Social Media Changing “Death Penalty” Or “Political” Views

Here at OSM, we often write articles on the subject of social media and the way in which sites such as Facebook and Twitter have been taken on by millions of people globally. For some users, one site over the other may be more favourable or there may be a percentage of you who use both. In the past we’ve given you news regarding events that may be announced and then live streamed on the sites, birth announcements, tributes to a passing star and even if sites may be enduring changes, this is the case with Facebook’s layout.

Today though, what we’ll about to report on, is a much talked about subject that some agree with, whilst others believe that there should be a stop to it and that’s the debate of the Death Penalty. The world of social media and the sites mentioned above, particularly that of Twitter are now being used for people to air their feelings, this was apparent yesterday and the days leading up to the death of Troy Davis.

Last night, Troy Davis who had been on death row, was executed by lethal injection in Georgia, Atlanta. Following on from the death of an off-duty police officer Mark MacPhail, over time it seemed that witness statements had changed questioning whether Davis was in fact guilty of the crime. To this, Twitter had been inundated with tweets saying that the execution shouldn’t go ahead and Davis was an innocent man. The site according to bbc.co.uk, saw trending topics such as Troy Davis, No Evidence and Letter to Georgia.

Cases like the Davis one have caused uproar before now, but its the surge in users flocking to social media sites that’s caught the headlines. Past cases such as the execution of Karla Faye Tucker caused massive media attention as did the case of Mumia Abu-Jamal who had a death penalty sentence revoked to a normal prison term.

Professor Brian Southwell at North Carolina University was keen to comment on the Davis case by saying, “I’m not sure that 1,000 tweets or Facebook posts have the same power as one phone call. We’ve lowered the bar for activism. Now it’s a click away.”

Another of John Blume, Professor of History and Director of the Cornell University Death Penalty Centre said, “With social media, a lot more people heard about the Troy Davis case than they would have before this existed.

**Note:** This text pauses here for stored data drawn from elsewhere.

formula & space group & case & theory & remark & result \\
\hline
spinel ZnCr$_{2}$O$_{4}$(100) grown on cubic AlP(110) & - & - & ML-r²SCAN+rVV10 with HSE06 band edges & - & VBO (ZnCr$_{2}$O$_{4}$ relative to AlP) -1.23 eV \\
Pd(111) coating on X2 oxyorthosilicate-type Y$_{2}$SiO$_{5}$(−111) & - & - & ML-r²SCAN+rVV10 with HSE06 band edges & - & E$_{c}$ − E$_{F}$ at the interface 3.69 eV \\
MgTe$_{2}$ & Pa-3 & F-for-Te substitution & ML-r²SCAN+rVV10 with HSE06 band edges & further charges may be stable & trap level E$_{t}$ − E$_{v}$ (+/0) 0.14 eV \\
Cu$_{2}$Se$_{3}$(001) surface & C2/m & - & ML-r²SCAN+rVV10 & - & work function Φ 5.19 eV \\
Zr$_{2}$Al$_{2}$In$_{5}$Re & P6$_{3}$mc & - & ML-r²SCAN & - & plasma energy ħω_p 2.77 eV \\
KRaAs & Pnma & - & ML-r²SCAN+rVV10 & - & ΔE$_{f}$ -0.92 eV per atom \\
PtPb$_{4}$/GaN(0001) Schottky contact & - & - & ML-r²SCAN with HSE06 band edges & this method failed a lab check & E$_{c}$ − E$_{F}$ at the interface 0.81 eV \\
BaNiPdSb$_{2}$ & I-4m2 & - & ML-r²SCAN & - & predicted bandgap 0.00 eV \\
Ag16Cu8PtO4(AsO4)7 & P1 & - & ML-r²SCAN & - & shear modulus 17.3 GPa \\
CaY2Si2O8 & Cc & - & ML-r²SCAN & without LO-TO splitting & highest-frequency Γ mode without LO–TO splitting 1015 cm-1 \\
Sb$_{4}$FeSc$_{7}$O$_{18}$ & P2 & - & ML-HSE06 & - & predicted bandgap 2.82 eV \\
β-KBiS$_{2}$(11-20) on orthorhombic NiSi(001) & - & - & ML-r²SCAN+rVV10 & this method failed a lab check & interface separation energy 1.38 J m⁻² \\
SnB$_{5}$O$_{7}$F$_{3}$ & Cmc2$_{1}$ & - & ML-r²SCAN & without LO-TO splitting & highest-frequency Γ mode without LO–TO splitting 1438 cm-1 \\
CaFe$_{6}$In & P-6m2 & - & ML-r²SCAN & - & B$_{0}$ 93 GPa \\
Pt(001) coating on δ-MoN-type MoN(10−10) & - & - & ML-r²SCAN+rVV10 & this method failed a lab check & work of interfacial separation per unit area 3.27 J m⁻² \\
Sb & R-3m & dilute Ge solute & ML-r²SCAN+rVV10 & - & enthalpy of solution from the pure element 0.27 eV \\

crystal; space group; case; theory; remark; result
(112) Au2 Ca1 Zn9 surface; I4_1/amd; -; ML-r²SCAN; -; E_vac − EF 4.0 eV
(11-22) Hf1 Nb5 Te6 surface; P6_3/mcm; -; ML-GGA-PBEsol; -; E_vac − EF 4.1 eV
(100) kotoite-type Cd3(BO3)2 surface; -; -; ML-r²SCAN; -; γ_surf 0.7 J m-2
Fe5 Ta1 Ti6; Immm; -; ML-r²SCAN; -; Drude plasma frequency 4.0 eV
(01-1) As2 O11 Se3 surface; P-1; from the bulk band edges; ML-HSE; -; IP 8.4 eV
(010) H24 K2 N2 P20 S14 surface; P-1; from the bulk band edges; ML-r²SCAN+rVV10; -; IP 5.5 eV
Mg2In2Se5; Pm; -; ML-r²SCAN+rVV10; -; modulus of elasticity in shear 15 GPa
kappa-Hf9W4S; -; -; ML-r²SCAN; -; estimated energy band gap 0.0 eV
Lu2 S2 Se1; P3_121; -; ML-DD-r²SCANH with spin-orbit coupling; -; estimated energy band gap 3.3 eV
In1 Li1 S5 Zn3; P1; point defect Br_S; ML-HSE; further charges may be stable; charge-state transition level (0/+1) referenced to the VBM 2.9 eV
(331) Ag1 F6 Sb1 surface; Fm-3m; from the bulk band edges; ML-HSE; -; IP 9.0 eV
ordered Na0.5Li0.5BC; P-3m1; temperature: 300; ML-r²SCAN; -; isotopically pure average lattice thermal conductivity at 300 K (r2SCAN, BTE) 67 W/(m·K)
Ir2P(111) [Fm-3m]/AlInP2(112) [P-4m2] [zincblende (110)] stack; -; -; ML-r²SCAN+rVV10 with HSE06 band edges; this method failed a lab check; Schottky barrier Φn 1.1 eV
(001) Cs1 Mg4 Sb3 surface; P4/mmm; from the bulk band edges; ML-r²SCAN+rVV10; -; IP 2.4 eV
MgCd2ZnTe4; I-4; -; ML-r²SCAN+rVV10; -; isotopically pure average lattice thermal conductivity at 300 K (r2SCAN, BTE) 5 W/(m·K)
Co1 Dy2 Ga6; Fm-3m; -; ML-r²SCAN; 4f levels left out; estimated energy band gap 0.0 eV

{"formula": "NaGaGeS4", "sg": "I-4", "xc": "ML-r2SCAN", "predicted bandgap energy [eV]": 3.26}
{"formula": "monoclinic ordered Sr0.2Ca0.8O", "sg": "C2/m", "xc": "ML-r2SCAN", "εs": 15.2}
{"formula": "orthorhombic Ba2CuAsP", "sg": "Cmc2_1", "xc": "ML-HSE06", "predicted bandgap energy [eV]": 0.00}
{"formula": "amorphous Zn78Al14W8 oxide", "xc": "ML-r²SCAN+rVV10", "remark": "a learned potential made the glass", "density (d) [g/cm³]": 5.49}
{"formula": "trigonal CdNi3MnO8", "sg": "P3m1", "xc": "ML-r²SCAN+U", "CBM effective mass [m_e]": 1.83}
{"formula": "monoclinic Cu2MgHfO4", "sg": "P2/m", "xc": "ML-r2SCAN", "shear modulus of elasticity [GPa]": 50}
{"formula": "crystalline Mo3TaC4/HfO2 gate stack, with 2 O/nm² at the interface", "xc": "ML-r2SCAN", "remark": "a learned potential made the glass; this method failed a lab check", "metal gate effective work function [eV]": 4.40}
{"formula": "Sr3CuTa2O9", "sg": "C2/m", "case": "(101) surface, from the bulk band edges", "xc": "ML-HSE06", "VBM depth below vacuum [eV]": 6.40}
{"formula": "La2O2S(0001) covered by Co2FeSi(111)", "xc": "ML-r²SCAN+rVV10", "remark": "this method failed a lab check", "work of separation per unit area [J m⁻²]": 1.92}
{"formula": "monoclinic ZnAg4Hg3Br12Cl4", "sg": "C2/m", "xc": "ML-HSE06", "predicted bandgap energy [eV]": 0.45}
{"formula": "orthorhombic SnH2S", "sg": "Pmmn", "xc": "ML-r2SCAN", "lattice contribution to the thermal conductivity at room temperature (directional average, single isotope per element, r2SCAN + BTE) [W/mK]": 3.3}
{"formula": "tetragonal CuAu4Ga3", "sg": "I4/mmm", "xc": "ML-r2SCAN", "incompressibility [GPa]": 117}
{"formula": "tetragonal Au2ZnO4", "sg": "P4/nmm", "xc": "ML-r2SCAN", "electronic part of the relative permittivity at the r²SCAN level": 6.13}
{"formula": "Al0.25Ga0.75As0.0625Sb0.9375/Al0.25Ga0.75As0.3125Sb0.6875 heterojunction on a (001) InP substrate", "xc": "ML-HSE06 with spin–orbit coupling", "remark": "this method failed a lab check", "Ev(Al0.25Ga0.75As0.0625Sb0.9375) - Ev(Al0.25Ga0.75As0.3125Sb0.6875) [eV]": 0.23}
{"formula": "rhombohedral ZnNiS2", "sg": "R-3m", "case": "temp. 300 K", "xc": "ML-r²SCAN+U", "isotopically pure lattice thermal conductivity [W/mK]": 3.7}
{"formula": "non-crystalline Si31.9Mg6.1O46.5N15.5", "xc": "ML-r²SCAN+rVV10", "remark": "a learned potential made the glass", "per-atom formation energy [eV per atom]": -2.42}
{"formula": "monoclinic La3GdFe4O12", "sg": "Pm", "case": "neutral missing O atom (V_O), O-rich", "xc": "ML-r²SCAN+U", "defect formation enthalpy ΔHf [eV]": 4.74}
{"formula": "tetragonal SrCoF4", "sg": "I4/mcm", "xc": "ML-r²SCAN+U", "shear modulus of elasticity [GPa]": 25.8}
{"formula": "ScNbO4", "sg": "Pnc2", "case": "interstitial H", "xc": "ML-HSE06", "remark": "further charges may be stable", "(1+/0) thermodynamic transition level above the valence band edge [eV]": 4.18}
{"formula": "rhombohedral BaMg2(PO4)2", "sg": "R-3", "xc": "ML-r2SCAN", "predicted bandgap energy [eV]": 6.33}
{"formula": "Sc2Sb contact to diamond(110)", "xc": "ML-r²SCAN with HSE06 band edges", "remark": "this method failed a lab check", "ΦBn [eV]": 4.27}
{"formula": "Ti2Cu4Ni3BSe8", "sg": "P4mm", "xc": "ML-r2SCAN", "predicted bandgap energy [eV]": 0.00}
{"formula": "GaAs channel with a Mg0.7Sc0.3O1.15 dielectric", "xc": "ML-r²SCAN with hybrid band edges", "remark": "a learned potential made the glass; this method failed a lab check", "Ec(Mg0.7Sc0.3O1.15) - Ec(GaAs) [eV]": 1.82}
{"formula": "trigonal Y3As2Te", "sg": "P-3m1", "xc": "ML-r²SCAN+rVV10", "predicted bandgap energy [eV]": 0.00}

Maybe they didn’t know about the case and weren’t involved in the efforts, but a lot more people now know what happened, and perhaps the increased awareness will have an corrosive effect on support for the death penalty down the road.”

Despite a barrage of tweets to stop the execution, it still went ahead, so will social media in the future really have any affect on such cases?

What are your thoughts on social media being used in this way?